AIM OF THE TASK: Which three courts or tribunals, counting a general one, are mentioned in the passage on proportional representation? List them in order of first mention.
[[ QUOTED PASSAGE open ]]
This difficulty the United States now propose to get over by adopting for the judicial arbitration court the particular system of proportional representation which is to prevail in the international prize court. Having regard to the fact that this system was only reluctantly, and not without a number of reservations, agreed to in respect to the latter court for special reasons, which do not apply to the case of a general arbitration tribunal, and seeing, moreover, that it is in many respects actually less favorable to the large and important proportion of the powers which declined to accept even the more advantageous plan of representation of the original draft convention for the establishment of a judicial arbitration court, His Majesty’s Government can not but apprehend that the proposal in its present shape is likely to encounter opposition in the same quarters.
11.
[[ QUOTED PASSAGE closed ]]
[[ COLLECTED MATERIAL open ]]
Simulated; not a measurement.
{"material": "amorphous Be₂In₂O₅ on GaN", "family": "amorphous insulators on GaN and silicon carbide", "design": {"channel": "GaN", "host": "In", "guest": "Be", "share": 0.5, "nitrogen": 0}, "what": "one periodic stack of amorphous Be₂In₂O₅ and GaN(0001), with two interfaces", "formula": "Be30Ga120In30H18N120O84", "method": "Quenched from the melt with the learned potential PET-MAD, and partly relaxed in r²SCAN with the channel's inner planes held. The barriers use this stack's line-up, HSE06 edges for the channel, and dielectric-dependent PBE0 edges for the vibrating glass. The channel is two mirrored halves, whose backs are capped with hydrogen and face each other across a gap.", "check_against_measurements": {"summary": "Barriers for holes were compared with 18 photoemission values from three groups, mostly of simple oxides on GaN. A change of insulator within one group's values was 0.63 eV off, against 1.03 eV for predicting no change, but among the metal oxides alone it was hardly better than predicting no change. Barriers for electrons failed the same check (1.6 eV off, no better than no change), and oxynitrides, the interface's own dipole and the other properties are unchecked.", "properties": {"barrier for holes": {"bar": "missed, with an error in a change of 0.63 eV, where 0.5 was allowed and predicting no change gives 1.03", "least_change_taken_as_resolved": "0.65 eV"}}, "failed": {"barrier for electrons": "an error in a change of 1.63 eV, against a bar of 0.50 and 1.60 for predicting no change"}}, "known_limit": "Against 12 measured cases on GaN and SiC, ten of this method's conduction edges were within about 0.8 eV, as often high as low. MgO's was about 3 eV too low, and that of an oxide of Al and Ti 1.5 eV too high. So a change in the barrier for electrons between insulators was no better than predicting none.", "caveats": ["By our own rule, a cell is partly crystallised if its cations' strongest Bragg peak is over half a perfect crystal's. Glassy ones have 0.15 to 0.4 of it, and some lie between.", "The hybrid's gaps of these glasses can miss those of real films by about 2 eV either way. Silica's is 9.9 eV against a measured 8.9 (Afanas'ev and Stesmans, 2000), and MgO's barriers on GaN are 2.3 eV for holes and 0.1 for electrons, against a measured 1.2 and 2.8 (Supardan and colleagues, 2019)."], "quench_ps": 14.1, "partly_crystallised": false, "strongest_bragg_peak_of_the_cations": 0.134, "barriers_ev": {"electrons": -0.322, "holes": 1.082}, "r2scan_gap_at_one_k_point_ev": 2.208, "largest_force_left_ev_angstrom": 0.025, "structure_from_learned_potential": {"lattice_angstrom": [[9.567, 5.524, 0.0], [-9.567, 5.524, 0.0], [0.0, 0.0, 46.17]], "sites_fractional": [["Ga", 0.9979, 0.5011, 0.6042], ["Ga", 0.1716, 0.8297, 0.6092], ["Ga", 0.9971, 0.9973, 0.6101], ["Ga", 0.1645, 0.3287, 0.6077], ["Ga", 0.3424, 0.6652, 0.609], ["Ga", 0.3337, 0.1647, 0.6089], ["Ga", 0.4967, 0.4945, 0.6074], ["Ga", 0.666, 0.8339, 0.6089], ["Ga", 0.5066, 0.006, 0.6052], ["Ga", 0.6662, 0.3362, 0.6066], ["Ga", 0.833, 0.6665, 0.6094], ["Ga", 0.8328, 0.1658, 0.6058], ["N", 0.1733, 0.665, 0.5945], ["N", 0.3336, 0.9989, 0.5944], ["N", 0.1651, 0.1607, 0.595], ["N", 0.3302, 0.4948, 0.5936], ["N", 0.5024, 0.8361, 0.5937], ["N", 0.4966, 0.3287, 0.5931], ["N", 0.6652, 0.6662, 0.5953], ["N", 0.8339, 0.9986, 0.5939], ["N", 0.672, 0.1732, 0.5923], ["N", 0.8313, 0.5031, 0.5924], ["N", 0.0033, 0.833, 0.596], ["N", 0.9997, 0.3324, 0.5934], ["Ga", 0.1688, 0.6673, 0.5518], ["Ga", 0.3327, 0.0001, 0.5518], ["Ga", 0.1664, 0.1654, 0.5522], ["Ga", 0.3329, 0.4994, 0.5516], ["Ga", 0.5004, 0.8332, 0.5515], ["Ga", 0.4992, 0.3324, 0.5513], ["Ga", 0.6668, 0.6667, 0.5523], ["Ga", 0.8337, 0.9993, 0.5517], ["Ga", 0.6677, 0.1681, 0.5506], ["Ga", 0.8322, 0.5006, 0.5509], ["Ga", 0.0005, 0.8333, 0.5527], ["Ga", 0.0003, 0.333, 0.5511], ["N", 0.0, 0.5, 0.5376], ["N", 0.1667, 0.8333, 0.5376], ["N", 0.0, 0.0, 0.5376], ["N", 0.1667, 0.3333, 0.5376], ["N", 0.3333, 0.6667, 0.5376], ["N", 0.3333, 0.1667, 0.5376], ["N", 0.5, 0.5, 0.5376], ["N", 0.6667, 0.8333, 0.5376], ["N", 0.5, 0.0, 0.5376], ["N", 0.6667, 0.3333, 0.5376], ["N", 0.8333, 0.6667, 0.5376], ["N", 0.8333, 0.1667, 0.5376], ["Ga", 0.0, 0.5, 0.4952], ["Ga", 0.1667, 0.8333, 0.4952], ["Ga", 0.0, 0.0, 0.4952], ["Ga", 0.1667, 0.3333, 0.4952], ["Ga", 0.3333, 0.6667, 0.4952], ["Ga", 0.3333, 0.1667, 0.4952], ["Ga", 0.5, 0.5, 0.4952], ["Ga", 0.6667, 0.8333, 0.4952], ["Ga", 0.5, 0.0, 0.4952], ["Ga", 0.6667, 0.3333, 0.4952], ["Ga", 0.8333, 0.6667, 0.4952], ["Ga", 0.8333, 0.1667, 0.4952], ["N", 0.1667, 0.6667, 0.4813], ["N", 0.3333, 1.0, 0.4813], ["N", 0.1667, 0.1667, 0.4813], ["N", 0.3333, 0.5, 0.4813], ["N", 0.5, 0.8333, 0.4813],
[[ COLLECTED MATERIAL closed ]]
RESULT BELOW:
- the judicial arbitration court
- the international prize court
- a general arbitration tribunal